Essays by eleven prominent scholars provide the latest insights into the seventeenth-century history of the Hudson Valley and its environs.
This book provides an in-depth introduction to the issues involved in the expansion of European interests to the Hudson River Valley, the cultural interaction that took place there, and the colonization of the region. Written in accessible language by leading scholars, these essays incorporate the latest historical insights as they explore the new world in which American Indians and Europeans interacted, the settlement of the Dutch colony that ensued from the exploration of the Hudson River, and the development of imperial and other networks which came to incorporate the Hudson Valley.

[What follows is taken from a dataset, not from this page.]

Calculated properties

MACE-MPA-0 (machine-learned potential) gives orthorhombic NiGe (ε_biax = -0.8% in the (010) plane) (remark: without LO-TO splitting) a highest Γ-point phonon frequency of 254 cm^-1.

BEEF-vdW predicts that SrCaAuP (space group F-43m) has an elastic constant C44 of 12.55 GPa, a Poisson's ratio (Hill) of 0.288, a speed of sound (longitudinal, polycrystalline) of 3.594 km/s, a polycrystalline shear wave velocity of 1.959 km/s and a Debye temperature from elastic wave velocities of 220.9 K.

“This well-conceived volume illuminates the various contexts of life in the seventeenth-century Hudson Valley. Both laymen and specialists will gain new insights from the twelve essays, which reveal everything from the European background of tolerance and inter-imperial strife to the significance of wampum and the role of a Native model of inter-group relations that shaped Iroquois ties with the Dutch.” — Willem Klooster, author of Revolutions in the Atlantic World: A Comparative History
“A perfect tribute to the Hudson Valley’s unique history and how it changed forever in the decades following Henry Hudson’s 1609 voyage! The essays in this rich collection capture the complex, interconnected world experienced by those who lived in the Hudson River Valley in the seventeenth century, a place at the crossroads of four continents, an area contested by three emerging empires, a valley where Munsee, Mahican, and Mohawk interacted with European cultures. Both professional historians and those new to the field will be intrigued by the wide variety of topics. This collection by an esteemed group of historians makes an outstanding contribution to both New Netherland and Atlantic history.” — Dennis J. Maika, New Netherland Institute.